Under current conditions, GM cannot deploy vehicles made in Korea to be sold competitively in ASEAN countries, he said.
Single market
ASEAN formally established an ASEAN Economic Community (AEC) at its annual summit last month, aiming to create a single market with few barriers to the flow of trade, capital and professional labour in an area of 625 million people.
"In practice, we have virtually eliminated tariff barriers between us," said Malaysian Prime Minister Najib Razak, the summit host. "Now we have to assure freer movements and removal of barriers that hinder growth and investment."
Twelve years in the making, Najib indicated that it will take another 10 years to put into effect all the measures of the AEC, which comes into being on December 31. Politically sensitive sectors such as agriculture, auto production and steel will remain protected during that period.
An integrated ASEAN economy is meant to compete with China, India and Japan — ASEAN's combined gross domestic product (GDP) of $2.6 trillion would make it the world's seventh largest economy — but endemic corruption, poor governance and a lack of transparency in some members pose formidable obstacles to full integration.
Drag on growth
For GM, being able to use existing capacity in South Korea, a major export hub for the company, is critical to its bottom line, especially as it restructures its business in southeast Asia. As part of that process, GM has stopped producing GM-branded cars in Indonesia and is scaling down its Thai plant.
Without significant export markets, like southeast Asia, GM Korea will find it tougher to be profitable and may need to make permanent capacity cuts, analysts say. Not so long ago, Korea was producing close to a fifth of GM's global output, but labour costs have risen by nearly half in five years, pushing it into a high-cost bracket along with Japan.
According to the GM-commissioned study, non-tariff measures have gained momentum in ASEAN since the global financial crisis.
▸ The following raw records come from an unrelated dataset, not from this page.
{"formula": "tetragonal MnSrSi2", "sg": "I4/mmm", "xc": "MACE-MPA-0 (machine-learned potential)", "remark": "without LO-TO splitting", "highest phonon wavenumber at q = 0 (without LO–TO splitting) [cm-1]": 319}
{"formula": "NbMoSe4", "sg": "Cm", "xc": "rVV10", "DOS near EF (about ±0.2 eV) [states/eV per atom]": 0.600}
{"formula": "trigonal WTiC", "sg": "P3m1", "case": "at a pressure of 10 GPa", "xc": "RPBE", "DOS near EF (about ±0.2 eV) [states/eV per atom]": 0.306, "mean Fermi velocity ⟨vF⟩ [10⁵ m/s]": 2.232}
{"formula": "trigonal Ag3CsO2", "sg": "P-3m1", "xc": "HSE06@PBE", "calculated VBM–CBM gap [eV]": 2.54}
{"formula": "tetragonal SrRuO3 (SRO)", "sg": "I4/mcm", "xc": "hybrid DFT (HSE06)", "highest spin magnetic moment among all atomic sites [Bohr magnetons]": 1.155, "lab value": "SrRuO3 (perovskite, Pnma): ordered moment 1.4 μB (for Ru, neutron diffraction)"}
{"formula": "half-Heusler PdScSb", "xc": "rev-vdW-DF2", "remark": "doubtful: the gap is so narrow that the bands may be inverted", "mh* (harmonic average over directions) [m_0]": 0.303}
{"formula": "ordered InTe0.5Se0.25S0.25", "case": "two-dimensional crystal, uniaxial Δa/a0 = +0.75%, with a the shortest lattice vector", "xc": "r2SCAN+rVV10", "remark": "doubtful", "E_vac − E_CBM [eV]": 4.27}
{"formula": "orthorhombic ordered W0.5Mo0.5O3", "sg": "Imma", "xc": "optB86b-vdW+U", "remark": "doubtful", "mh* (harmonic average over directions) [m_0]": 1.646}
{"formula": "trigonal AlAg2Co", "sg": "P3m1", "case": "at a pressure of 5 GPa", "xc": "DFT (PBEsol)", "DOS near EF (about ±0.2 eV) [states/eV per atom]": 0.627, "mean Fermi velocity ⟨vF⟩ [10⁵ m/s]": 4.022}
{"formula": "rhombohedral ZrZn3Cs2F12", "sg": "R-3m", "case": "+3.6% equibiaxial strain in (0001)", "xc": "DFT-LDA", "average of the two in-plane principal stresses (tension taken as positive) [GPa]": 3.682}
{"formula": "monoclinic Sn2Ge2C", "sg": "Cm", "xc": "RPBE", "remark": "doubtful", "DOS near EF (about ±0.2 eV) [states/eV per atom]": 0.097}
{"formula": "Fe4RhCo3", "sg": "P4/mmm", "xc": "DFT (PBEsol)", "total magnetic moment per atom [μB/atom]": 2.18}
{"formula": "HfTi4N5", "sg": "I4/m", "case": "-1.5% biaxial strain in the (100) plane", "xc": "DFT (r2SCAN)", "DOS near EF (about ±0.2 eV) [states/eV per atom]": 0.428, "strain energy per atom [meV per atom]": 9.293, "average of the two in-plane principal stresses (tension taken as positive) [GPa]": -10.05}
{"formula": "tetragonal Cd2Zr", "sg": "I4/mmm", "case": "+1.5% equibiaxial strain in (001)", "xc": "DFT (PBEsol)", "lowest zone-centre optic mode frequency (negative when imaginary) [cm-1]": 98.38}
{"formula": "rhombohedral Ga2HgSr2O6", "sg": "R-3m", "case": "constrained to the Ba2HgGa2O6 lattice", "xc": "PBE+D3", "remark": "doubtful", "mh* (harmonic average over directions) [m_0]": 1.288}
{"formula": "monoclinic Ga5InN6", "sg": "Cm", "case": "+0.5% equibiaxial strain in (001)", "xc": "DFT (PBEsol)", "mh* (harmonic average over directions) [m_0]": 0.386, "strain energy per atom [meV per atom]": 0.542, "average of the two in-plane principal stresses (tension taken as positive) [GPa]": 1.529}
{"formula": "wurtzite aluminum antimonide", "xc": "DFT (r2SCAN)", "lattice constant a [angstrom]": 4.358, "c [angstrom]": 7.184, "density [g cm⁻³]": 4.180, "mean nearest-neighbour distance [angstrom]": 2.675, "shortest Sb nearest-neighbour distance [angstrom]": 2.675, "d_max from Sb to its first coordination shell [angstrom]": 2.685, "lab value": "AlSb (cubic, F-43m): density 4.26 g/cm³ (298 K)"}
{"formula": "cubic LuSe (lutetium monoselenide)", "sg": "F-43m", "xc": "PET-OMAD-S (machine-learned potential)", "V/N [Å³ per atom]": 29.0, "lab value": "LuSe (Fm-3m): volume 21.67 Å³/atom (diffraction)"}
{"formula": "ordered Sn0.5Ge0.5S", "case": "two-dimensional crystal", "xc": "rev-vdW-DF2", "E_vac − E_CBM [eV]": 4.01}
{"formula": "orthorhombic ordered TaNbCTe0.5S0.5", "sg": "Pmm2", "case": "uniaxial strain ∥ [010]: +3%", "xc": "PET-MAD-S 1.6 (machine-learned potential)", "V/N [Å³ per atom]": 15.1}
{"formula": "α-copper indium diselenide", "case": "+1.5% equibiaxial strain in (001)", "xc": "DFT (r2SCAN)", "V/N [Å³ per atom]": 24.8, "lab value": "unstrained CuInSe2 (I-42d): volume 24.29 Å³/atom (diffraction)"}
{"formula": "tetragonal Nb2PbBaO6", "sg": "P4mm", "case": "+1% equibiaxial strain in (001)", "xc": "DFT (PBEsol)", "remark": "doubtful", "strain energy per atom [meV per atom]": 2.726}
{"formula": "tetragonal ordered Hf0.5Zr0.5O2", "sg": "P-4m2", "case": "sheared by +4.5% between the [001] and [110] axes", "xc": "DFT (r2SCAN)", "strain energy per atom [meV per atom]": 1.607, "shear stress τ [GPa]": 1.096}
{"formula": "orthorhombic VWTiN3", "sg": "Imm2", "xc": "AM05", "ΔEf [eV/atom]": -1.17}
DFT results

GGA-PBEsol run on Zn3Cd2In2S8 (F222, #22), -1.2% (001) biaxial strain finished: E_strain = 1.390 meV/atom, average in-plane stress (tensile positive) = -0.838 GPa
PET-OMAD-S (machine-learned potential) run on CuAuSn (I4/mmm), +1.5% biaxial strain in the (001) plane finished: E_strain = 2.996 meV/atom, average in-plane stress (tensile positive) = 1.710 GPa
r2SCAN+SOC run on monoclinic ZnWO4, under uniaxial strain of -2% in the [010] direction finished: E_strain = 2.138 meV/atom, uniaxial stress σ (positive in tension) = -3.186 GPa
GGA-PBEsol run on PdSeO4 (C2/c, #15), under uniaxial strain of +2.4% in the [100] direction finished: E_strain = 0.494 meV/atom, uniaxial stress σ (positive in tension) = 0.450 GPa
PET-MAD-S 1.6 (machine-learned potential) run on InN, under uniaxial strain of -2.4% in the [11-20] direction finished: E_strain = 4.362 meV/atom, uniaxial stress σ (positive in tension) = -3.800 GPa
PET-MAD-S 1.6 (machine-learned potential) run on Ba2N2Br (C2/c, #15), under uniaxial strain of -2.4% in the [100] direction finished: E_strain = 1.835 meV/atom, uniaxial stress σ (positive in tension) = -0.957 GPa
DFT-LDA run on GeSi2 (I-4m2, #119), -3% (001) biaxial strain finished: E_strain = 19.85 meV/atom, average in-plane stress (tensile positive) = -5.333 GPa
PET-OMat-S (machine-learned potential) run on CsLiZnF6 (P312), +3% shear strain between [11-20] and [1-100] finished: E_strain = 0.503 meV/atom, shear component of the stress tensor = 0.297 GPa
r2SCAN+D4 run on pyroxene-type BiGaO3, under uniaxial strain of -1.2% in the [001] direction finished: E_strain = 0.450 meV/atom, uniaxial stress σ (positive in tension) = -0.870 GPa
GGA-PBEsol run on WSe3 (Im-3), -2% biaxial strain in the (001) plane finished: E_strain = 12.27 meV/atom, average in-plane stress (tensile positive) = -4.836 GPa
r2SCAN+rVV10 run on α-Zn2V2O7 (C2/c), -1% uniaxial strain along [001] finished: E_strain = 0.452 meV/atom, uniaxial stress σ (positive in tension) = -1.084 GPa
GGA-PBEsol run on Na2H2ClF3 (Pm, #6), +4.5% (001) biaxial strain finished: E_strain = 6.279 meV/atom, average in-plane stress (tensile positive) = 1.383 GPa
BLYP run on ZrRu2Si (Fm-3m, #225), under uniaxial strain of -3% in the [001] direction finished: E_strain = 13.31 meV/atom, uniaxial stress σ (positive in tension) = -9.130 GPa
rigid-ion Morse (force field) run on ScAlO3 (P21/m, #11), +3% (100) biaxial strain finished: E_strain = 15.77 meV/atom, average in-plane stress (tensile positive) = 7.066 GPa
r2SCAN+D3(BJ) run on In3GaSe2S2 (R3m), +3% uniaxial strain along [11-20], other dimensions held finished: E_strain = 5.858 meV/atom, uniaxial stress σ (positive in tension) = 2.288 GPa
GGA-PBEsol run on NaBO2 (Cmc21, #36), under uniaxial strain of -1.5% in the [010] direction finished: E_strain = 0.476 meV/atom, uniaxial stress σ (positive in tension) = -0.748 GPa
optB88-vdW+U run on LiZnPO4 (I-4, #82), under uniaxial strain of +0.5% in the [100] direction finished: E_strain = 0.015 meV/atom, uniaxial stress σ (positive in tension) = 0.291 GPa
r²SCAN run on Li2CdSiSe4 (I-4, #82), under uniaxial strain of -2.4% in the [100] direction finished: E_strain = 1.286 meV/atom, uniaxial stress σ (positive in tension) = -0.690 GPa
PET-OMat-S (machine-learned potential) run on SnSiGe2 (P3m1, #156), (0001) plane strained biaxially by +3%, remaining dimensions unchanged finished: E_strain = 18.61 meV/atom, average in-plane stress (tensile positive) = 3.534 GPa
Tersoff (force field) run on Ge5Si3 (Pm, #6), (001) plane strained biaxially by +3.6%, remaining dimensions unchanged finished: E_strain = 33.30 meV/atom, average in-plane stress (tensile positive) = 6.338 GPa
r²SCAN run on KRbLaYTe4 (P2/m, #10), (001) plane strained biaxially by +1.6%, remaining dimensions unchanged finished: E_strain = 4.225 meV/atom, average in-plane stress (tensile positive) = 1.058 GPa
r²SCAN run on stannite Cu2CdSiTe4 (I-42m), +3% biaxial strain in the (110) plane, other dimensions held finished: E_strain = 18.28 meV/atom, average in-plane stress (tensile positive) = 3.252 GPa
rev-vdW-DF2 run on Hg3ZnSeTe3 (Pmm2), +2.4% biaxial strain in the (001) plane, other dimensions held finished: E_strain = 9.709 meV/atom, average in-plane stress (tensile positive) = 1.793 GPa
PET-OMAD-S (machine-learned potential) run on Pt2Si (I4/mmm, #139), +1.2% (100) biaxial strain (remark: doubtful) finished: E_strain = 2.687 meV/atom, average in-plane stress (tensile positive) = 2.281 GPa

Calculated properties

Within DFT (PBEsol), Ag2NiGeSe4 (I-4) (spins alternating (110) planes) is found to have a cell volume per atom of 22.9 Å³ per atom. Within MS1, CdSiP2 chalcopyrite is found to have a cell volume per atom of 21.3 Å³ per atom. pre-perovskite PbTiO3 (I4/m) was studied in DFT (PBEsol), where its cell volume per atom equals 14.5 Å³ per atom. In the lab, PbTiO3 (I4/m) shows a volume of 14.65 Å³/atom (293 K, diffraction). ordered W0.5Mo0.5PAs (#8) (+0.75% biaxial strain in the (010) plane) was studied in r2SCAN meta-GGA, where its cell volume per atom equals 16.0 Å³ per atom. Within DFT (PBEsol), MoRu2 (#12) (+3% uniaxial strain along [100]) is found to have a cell volume per atom of 14.2 Å³ per atom. Within r2SCAN meta-GGA, Cu4Ni (#139) is found to have a cell volume per atom of 11.2 Å³ per atom. Sc3AuIn2 (P4/mmm) was studied in DFT (PBEsol), where its cell volume per atom equals 20.8 Å³ per atom. Within r2SCAN meta-GGA, ScRh4Ga3 (R-3m) is found to have a cell volume per atom of 14.1 Å³ per atom. Hf5C4S (#166) was studied in r2SCAN meta-GGA, where its cell volume per atom equals 13.5 Å³ per atom. Within DFT (PBEsol), Mg6MnAs2 (#189) is found to have a cell volume per atom of 19.7 Å³ per atom. Li4OBr2 (#139) (-1% biaxial strain in the (110) plane) was studied in PET-OMat-S (machine-learned potential), where its cell volume per atom equals 15.1 Å³ per atom. Within CHGNet 0.3.0+D3(BJ) (machine-learned potential), Bi2Se2Te (#160) (+3% biaxial strain in the (0001) plane) (remark: doubtful: it relaxed to a cell whose proportions differ from the given one's by over 8%) is found to have a cell volume per atom of 29.5 Å³ per atom. When unstrained Bi2Se2Te (R-3m) is measured, the volume is 29.43 Å³/atom (diffraction). Cu2HgSnSSe3 (#8) was studied in PET-OMat-S+D3(BJ) (machine-learned potential), where its cell volume per atom equals 23.5 Å³ per atom. In2B2Sb3As (#156) was studied in r²SCAN+rVV10, where its cell volume per atom equals 24.3 Å³ per atom. Within vdW-DF3-opt2, ZrSe2 (#166) is found to have a cell volume per atom of 25.9 Å³ per atom. Mn2Rh3P (#164) was studied in vdW-DF-C09, where its cell volume per atom equals 13.2 Å³ per atom. Within r2SCAN meta-GGA, ordered Ta0.2Nb0.8N (#166) is found to have a cell volume per atom of 10.7 Å³ per atom. Within rVV10, C4H12P10S8 (#2) is found to have a cell volume per atom of 16.5 Å³ per atom. Sc2GeSe4 (Fd-3m) was studied in DFT-LDA, where its cell volume per atom equals 24.7 Å³ per atom. Within SOGGA, CdZr3C2 (P63/mmc) is found to have a cell volume per atom of 16.1 Å³ per atom. Within AM05, BeAu2SiTe4 (#121) is found to have a cell volume per atom of 27.3 Å³ per atom. CsCaSbCl6 (#149) (+0.5% biaxial strain in the (0001) plane) was studied in r2SCAN meta-GGA, where its cell volume per atom equals 36.8 Å³ per atom. ordered CdSe0.5Te0.5 (#115) was studied in PET-MAD-S 1.6+D3(BJ) (machine-learned potential), where its cell volume per atom equals 31.4 Å³ per atom. GeTe (#221) was studied in OFR2, where its cell volume per atom equals 23.7 Å³ per atom. In the lab, GeTe (Fm-3m) shows a volume of 27.16 Å³/atom (diffraction). Within DFT (PBEsol), Cu2CrGeSe4 (#121) (-3% biaxial strain in the (001) plane) is found to have a cell volume per atom of 21.4 Å³ per atom. Ti3PbO (#221) was studied in r2SCAN meta-GGA (remark: doubtful), where its cell volume per atom equals 15.5 Å³ per atom. Within r2SCAN meta-GGA, Ti2Pd3NiGe3 (Amm2) (-1.5% biaxial strain in the (001) plane) is found to have a cell volume per atom of 14.9 Å³ per atom. C10H8N2 (#14) (at 4.5 GPa) was studied in rVV10, where its cell volume per atom equals 8.3 Å³ per atom. As measured, C10H8N2 (P21/c) at ambient pressure has a volume of 10.67 Å³/atom (100 K, diffraction). Within vdW-DF-C09, Zn2Cd2SSe2Te (Amm2) is found to have a cell volume per atom of 26.2 Å³ per atom. Hf3Sn (Pm-3m) was studied in DFT-LDA, where its cell volume per atom equals 20.3 Å³ per atom. C6Cl6 (P21/c) was studied in r²SCAN+D3(BJ)-ATM, where its cell volume per atom equals 18.8 Å³ per atom. FeMg6Ge2 (#189) (-1.5% biaxial strain in the (11-20) plane) was studied in DFT (PBEsol), where its cell volume per atom equals 17.9 Å³ per atom.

Simulation summary

| Formula | Symmetry | System | Method | Remark | Highest optical phonon frequency at Γ [1/cm] | expt. |
|---|---|---|---|---|---|---|
| AlB2-type niobium diboride | - | - | optB86b-vdW | without LO-TO splitting | 791 | - |
| Hg7S6Se | Imm2, No. 44 | - | PET-OMat-S (machine-learned potential) | without LO-TO splitting | 256 | - |
| platinum(IV) sulfide | P-3m1, No. 164 | - | PBE+D3(BJ) | without LO-TO splitting | 332 | PtS2 (P-3m1): highest zone-centre phonon = 343 cm⁻¹ (film, Raman) |
| AlAuSSe | R3m, No. 160 | - | PET-OMat-S (machine-learned potential) | without LO-TO splitting | 333 | - |
| Sn3Se2Te | I4/mmm, No. 139 | - | DFT-PBE | without LO-TO splitting | 103 | - |
| sodium iodide | Fm-3m, No. 225 | -4.5% uniaxial strain along [111] | DFT-PBEsol | doubtful; without LO-TO splitting | 134 | NaI (Fm-3m): highest zone-centre phonon = 115 cm⁻¹ (film, far-infrared transmission) |
| HgPb2S2Te | P3m1, No. 156 | - | DFT-PBE | without LO-TO splitting | 210 | - |
| wurtzite AlSb | P63mc | - | DFT-PBEsol | without LO-TO splitting | 319 | AlSb (F-43m): highest zone-centre phonon = 319 cm⁻¹ (infrared reststrahlen reflectivity) |
| 1T-platinum diselenide | P-3m1, No. 164 | - | rev-vdW-DF2 | without LO-TO splitting | 219 | - |
| alpha-Ti | P63/mmc | -1.6% biaxial strain in the (0001) plane | SevenNet-0 (machine-learned potential) | without LO-TO splitting | 89 | - |
| GeSi7 | P-43m, No. 215 | +2% uniaxial strain along [111] | Tersoff (force field) | without LO-TO splitting | 523 | - |
| cubic strontium fluoride | Fm-3m, No. 225 | - | DFT-PBEsol | without LO-TO splitting | 284 | highest zone-centre phonon = 383 cm⁻¹ (fluorite, 300 K) |
| ZrHfN2 | P4/mmm, No. 123 | +0.8% biaxial strain in the (001) plane | DFT-PBEsol | without LO-TO splitting | 533 | - |
| Zn2Cd2MgTe5 | R3m, No. 160 | - | MACE-MPA-0 (machine-learned potential) | without LO-TO splitting | 257 | - |
| NaBiRu2O6 | R3 | - | MACE-MPA-0 (machine-learned potential) | without LO-TO splitting | 551 | - |
| BST50 | R3m, No. 160 | - | rigid-ion Morse (force field) | doubtful; without LO-TO splitting | 812 | - |
| chalcopyrite magnesium silicon phosphide | - | - | DFT-PBE | without LO-TO splitting | 465 | - |
| AgHgO | P4/mmm | - | DFT-r2SCAN | without LO-TO splitting | 489 | - |
| BaTe2 | I4/mcm | +1% biaxial strain in the (001) plane | DFT-r2SCAN | without LO-TO splitting | 178 | - |
| Nb3Ta2N5 | P-6m2, No. 187 | -0.75% biaxial strain in the (0001) plane | DFT-PBE | without LO-TO splitting | 609 | - |
| GeV2C2Sn | P3m1, No. 156 | - | MACE-MPA-0 (machine-learned potential) | without LO-TO splitting | 538 | - |
| SnIn2 | Fm-3m, No. 225 | - | DFT-PBEsol | without LO-TO splitting | 107 | - |
| wurtzite cadmium telluride | - | -1% biaxial strain in the (0001) plane | SevenNet-0 (machine-learned potential) | without LO-TO splitting | 131 | unstrained CdTe (F-43m): highest zone-centre phonon = 141 cm⁻¹ (Raman scattering) |
| Mo3Cr3CN5 | P3m1, No. 156 | - | MACE-MPA-0 (machine-learned potential) | without LO-TO splitting | 560 | - |
| γ-titanium aluminide | P4/mmm, No. 123 | -2.4% biaxial strain in the (100) plane | DFT-PBEsol | without LO-TO splitting | 331 | - |
| cubic magnesium germanide | - | - | DFT-PBEsol | without LO-TO splitting | 253 | - |
| WNbS2Se2 | P-6m2, No. 187 | - | GFN1-xTB (tight binding) | without LO-TO splitting | 433 | - |
| Li2AgSb | Fm-3m | - | RPBE | doubtful: differences from other cells or methods may come from unequal k-meshes, smearings or other settings; without LO-TO splitting | 310 | - |
| Ti2SnBaO6 | Amm2, No. 38 | - | SevenNet-l3i5+D3(BJ) (machine-learned potential) | without LO-TO splitting | 641 | - |
| TaScNO | P-6m2, No. 187 | - | MACE-MPA-0 (machine-learned potential) | without LO-TO splitting | 540 | - |
| α-quartz silicon dioxide | - | +2% uniaxial strain along [1-100] | rigid-ion Morse (force field) | without LO-TO splitting | 1051 | unstrained SiO2 (P3221): highest zone-centre phonon = 1157 cm⁻¹ (1.5 K, infrared reflectivity fit) |
| sulvanite-type copper tantalum telluride | - | - | DFT-r2SCAN | without LO-TO splitting | 224 | - |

The study counted 190 additional non-tariff measures implemented in 2009-13, with 75 such measures in Indonesia, 39 in Vietnam, 27 in Thailand, and 16 in Malaysia.
These are a drag on the region's economic growth, and cost jobs, the study said, adding that if all these measures were removed, GDP in the bloc's five biggest economies would grow by an extra 0.5 percentage point in 2025, resulting in more than half a million new jobs.
For GM, policies such as LCGC and Eco2 make a car like the Chevrolet Spark less competitive. The specifications for the Korean-built subcompact model are similar to those required to qualify for the Indonesian and Thai programmes.
But in Thailand, the Spark carries an 80 per cent duty as there is no coverage under the 2007 ASEAN-South Korea free trade agreement. Also, the Spark would not qualify for the lower tax and other Eco2 benefits because it doesn't meet local content requirements.
The cost of manufacturing an imported Spark would be "thousands of dollars" more than an average Eco2-qualified car made in Thailand, a GM spokesman indicated.
GM's Hobbs reckons ASEAN could be the world's sixth-largest car market by volume by 2018 — if it operates as a true single market.
"If you add all the [ASEAN] countries together and they could function as a single, unified region, then that would make [ASEAN] even more competitive as a production base for the rest of the world," he added.